In 1983, following the Sabra and Shatilla massacres – Israel was implicated for turning a blind eye to Christian forces carrying out a massacre in Palestinian refugee camps –Timerman wrote “The Longest War,” a scathing critique of Israel’s 1982 invasion of Lebanon.

The following year he returned to a newly democratic Argentina. In 1999, Jacobo Timerman died of a heart attack in his Buenos Aires apartment while working on his memoirs.

“He felt his place was to support the return of democracy to Argentina,” Hector Timerman said. “He could do that better by being in Argentina.

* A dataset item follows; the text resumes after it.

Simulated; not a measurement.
{"formula": "HTeO3", "space_group": "Pna2_1", "property": "point defect", "of": {"defect": "S on O's site", "site": ["O", "4a", 0.2323, 0.0048, 0.6764]}, "method": {"name": "r²SCAN+rVV10 supercell at one k-point, searched from several starting structures in PBEsol, corrected for its size, and set against HSE06's band edges", "program": "VASP 6.6.1, with our DFT code for the band edges and the permittivity, and pydefect 0.10.1 for the correction"}, "notes": ["An electron that might trap itself beside it wasn't sought. Only the nearest neighbours are listed, so longer bonds may be left out.", "The remaining notes are on the crystal's structure and ground state.", "The gap in r²SCAN+rVV10 is typically 20 to 30% too narrow, by our tests."], "caution": "Some of these results are doubtful; see the notes after them.", "structure": {"cell": {"a": 12.017, "b": 8.018, "c": 4.726}, "sites": [["H", "4a", 0.2224, 0.1145, 0], ["H", "4a", 0.2495, 0.385, 0.1966], ["Te", "4a", 0.0603, 0.6404, 0.0437], ["Te", "4a", 0.1104, 0.0343, 0.4099], ["O", "4a", 0.0152, 0.9073, 0.6687], ["O", "4a", 0.0492, 0.546, 0.4057], ["O", "4a", 0.0762, 0.2349, 0.6123], ["O", "4a", 0.1484, 0.838, 0.2204], ["O", "4a", 0.209, 0.1693, 0.1837], ["O", "4a", 0.2323, 0.0048, 0.6764]], "relaxed_in": "r²SCAN+rVV10", "starting_structure": "a calculated one from the Materials Project"}, "values": {"stable_charges": null, "transition_levels": null, "formation_energy_with_fermi_level_at_valence_band_top_eV": null, "formation_energy_with_fermi_level_in_mid_gap_eV": null}, "ground_state": {"method": "r²SCAN+rVV10", "program": "our DFT code", "energy_above_hull_meV_per_atom": 0, "magnetic_order": "none"}, "notes_on_the_results": {"notes": ["Charges from +2 to −2 were calculated, in a supercell of 80 atoms whose images lie 9.3 Å apart. There, at one mean-value k-point, away from Γ, VASP relaxed 18 defect structures with PBEsol, and then, with r²SCAN+rVV10, the best at each charge that the defect held. A relaxation stops, often at its first step in the second functional, once it is predicted to gain under 4 meV more in the first or 8 meV in the second, and that gain is counted. One that runs out of steps may have up to 50 meV left. The size correction (after Kumagai and Oba) uses a static permittivity of 9.2 to 14.8 by axis. Of three sites it is on the one that is lowest at a charge of 0, by 0.09 and 0.11 eV in PBEsol. Its other charges were started only there, and on another site its levels may differ. Of the six sites that O has, only three were calculated.", "The band edges are HSE06's, by our DFT code, 4.0 eV apart. Aligned by the mean electrostatic potential, HSE06's valence-band top lies 0.57 eV below r²SCAN+rVV10's, and its conduction-band bottom 0.36 eV above r²SCAN+rVV10's, whose gap is 3.03 eV with the supercell's settings. These values leave out spin–orbit coupling, which hardly changes the ground state's gap. Unless it is said below, a deep level stays put while those edges move, so its depth changes by that edge's shift.", "The defect's levels aren't settled, since at a charge of −2 a run didn't finish or didn't settle.", "The study goes on without counting those runs of the defect, so none of the numbers below is settled. As the Fermi level rises through the gap, the defect's charge goes from +2 to +1, then 0, then −2. (+2/+1) isn't settled: it comes out 0.39 eV above the valence-band top and 3.57 eV below the conduction-band bottom, but would move towards the trapped hole's level by as much as that one is too deep. The crossing (+2/0) doesn't depend on that, and lies 0.77 eV above the valence-band top. (+1/0) lies 1.14 eV above the valence-band top and 2.82 eV below the conduction-band bottom: its hole traps itself on and around one S (one with 2 H neighbours). That comes from the closed shell's own orbital, counted from the band edge, which avoids the self-interaction that spreads such a carrier. This level moves with that edge, so HSE06's shift is no part of its depth. In our tests a carrier that spreads this far over its neighbours came out 0.2 to 0.3 eV too deep in a cell of the usual size. (0/−2) lies 2.96 eV above the valence-band top and 1.01 eV below the conduction-band bottom. It takes more than one electron at once (negative U), and there the charge −1 lies 0.23 eV higher.", "At a charge of 0, it has 2 H at 1.81 to 1.98 Å, where O had 2 H at 0.99 to 1.77 Å, and lies 0.5 Å off the site, and one H atom has moved 1.1 Å away from the defect's site. At a charge of +2, it has 2 H at 1.96 to 2.04 Å, where O had 2 H at 0.99 to 1.77 Å, and lies 0.5 Å off the site, and one H atom has moved 1.2 Å away from the defect's site. At a charge of −2, it has 2 H at 1.87 to 1.99 Å, where O had 2 H at 0.99 to 1.77 Å, and lies 0.4 Å off the site, and one H atom has moved 1.1 Å away from the defect's site. At a charge of +1 the defect has the trapped hole. 38% of its orbital is on one S, with 20% on one Te and 24% in all on three O, up to 4.5 Å away. The S's 2 bonds to H, of 1.81 to 1.98 Å, lengthen by between 0.02 and 0.13 Å.", "Formation energy, not settled: 5.23 eV with the Fermi level in mid-gap (3.69 eV at the valence-band top and 3.21 eV at the conduction-band bottom), with chemical potentials, counted from the elements at 0 K, of −3.15 eV for S and −0.95 eV for O, in equilibrium with solid H₂O from the Materials Project, solid TeO₂ from the Materials Project and solid (H₃O)₄(SO₄)₂·9H₂O from the Materials Project. By these energies the crystal can't form from H₂ and O₂ at 1000 K and 1 bar (−0.71 eV for H and −1.10 eV for O), so the growth that needs the least of those gases is taken, whether or not it is the best.", "At a charge of −2 the defect can capture a hole from the valence-band top, which frees 2.72 eV. Its luminescence isn't settled, since its levels aren't, so these numbers are only for information. The atoms then move, by 6.4 amu^½ Å in mass-weighted distance, and give 1.14 eV to phonons, so the emission peaks at 1.58 eV. Of that relaxation, 0.17 eV is the correction for the cell's size, mostly for the ions' polarisation beyond it. The motion and its forces are only those within the cell. By the forces that set off that motion, the phonons' mean energy is 57 meV, and so the Huang–Rhys factor is 20. That makes the band 0.60 eV wide at half its height in the cold, and 0.67 eV at 300 K. The two states' parabolas cross 0.55 eV up, which is the classical barrier to capture without light. Any error in HSE06's gap passes into these energies. This capture is at the level (−1/−2), 2.72 eV above the valence-band top and 1.24 eV below the conduction-band bottom. That isn't among the levels above, since the state at a charge of −1 misses being stable by 0.23 eV where it comes nearest. In that state, with one unpaired electron and 81% of the atoms' spin on one Te and five O, it has 2 H at 1.88 to 1.94 Å, where O had 2 H at 0.99 to 1.77 Å, and lies 0.4 Å off the site, and one H atom has moved 1.1 Å away from the defect's site.", "At a charge of −2 at least one starting structure didn't settle, or rearranged the whole cell, and is left out.", "The remaining notes are on the crystal's structure and ground state.", "Only estimates put some other structures of this formula higher, so one may still be lower. They rest partly on a stored DFT result in our DFT code's r²SCAN+D4, shifted by a fit to the scale of our DFT code's r²SCAN+rVV10, and partly on a structure that a learned potential relaxed, and DFT didn't."], "on_the_method": {"known_error": "This sort of defect wasn't checked systematically, but donors' levels deeper than 0.1 eV were 0.4 eV from measured ones on average, and anion vacancies' 0.6 eV; formation energies were 0.5 eV off for Schottky and Frenkel pairs, nearly all in halides, and a like calculation of neutral oxygen vacancies was 0.8 eV off."}}, "run_times": {"this_property": ["Our DFT code, r²SCAN single point (40 atoms, 24 k-points): 26 s on 4 vCPUs (AMD EPYC).", "Our DFT code, r²SCAN single point (40 atoms, 96 k-points): 20 s on 16 vCPUs (AMD EPYC).", "Our DFT code, r²SCAN single point with band energies, 4 runs (40 atoms): from 10 s (24 k-points, bands at 7 k-points) to 26 s (24 k-points, bands at 44 k-points) on 16 vCPUs, summing to 62 s.", "Our DFT code, HSE06 single point with band energies (40 atoms, 18 k-points, bands at 2 k-points): 4.5 min on 16 vCPUs (Intel Xeon).", "Our DFT code, r²SCAN DFPT Γ-point phonons, permittivity and Born charges with their ground state (40 atoms, 24 k-points, further k-points of its own for the field's response): 4.7 min on 16 vCPUs (Intel Xeon).", "pydefect, finite-size charge corrections, 30 runs: 2 to 5 s each on 4 vCPUs (AMD EPYC), summing to 82 s.", "Its runs, timed or not, include those on the perfect crystal, and any on an element, but not those behind its hull of competing phases."]}}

“And even though because of his opposition to the Lebanon War he felt out of place in Israel, he remained a Zionist all his life. Before dying, he said to me there were two decisions he didn’t regret: one was to become a Zionist, and the other was to marry my mother.”

During the course of the “dirty war,” some 30,000 people disappeared and were never seen again. Some 1,500 of them were Jews.

The memories of that tragic time came flooding back to Argentina’s Jewish community two decades later on the day of the AMIA bombing.

“We were subject to abuses just because we were Jews,” Timerman said. “The idea of anti-Semitism and attacking Jews was very much connected with the story of the dictatorship. So on that day, we saw again two things: the image of the Holocaust, and the image of state terrorism in Argentina.”

Timerman is not the first Jew to serve as Argentina’s ambassador in Washington. Diego Ramiro Guelar represented then-President Carlos Menem in the late 1990s.

The diplomat, who is here with his architect wife, Anabelle, and their two daughters, Jordana and Amanda, says he can be a strong bridge between the United States and Argentina because he feels at home in both countries.

“I have a deep debt to the American people, who saved my life during the dictatorship,” he said.

Timerman dismissed as speculation the idea that Iran ordered the AMIA attack in retaliation for Menem’s decision to suspend a bilateral nuclear cooperation program with Iran and join U.S. forces in 1991 during the first Persian Gulf war.

“I think it’s too serious to publish speculations. We should let the judicial system work,” he said. “I don’t like Menem, but what we need now is to focus on what we know. An attack like that couldn’t have been done without local help. It bothers me that so far, we haven’t found the local connection.”

To that end, Timerman said he is confident that his boss, President Cristina Fernandez de Kirchner, is determined to “go to the bare bones” to find who carried out the AMIA attack.

“The president is committed to the AMIA cause,” he said. “From the beginning, as a member of Congress, she supported the investigation. We have been to Israel many times together.

“Although she grew up in a Catholic family, she can understand the Jewish situation. When a Jew talks about discrimination, she understands. For her it’s not an intellectual discussion, it’s something that comes from her soul.”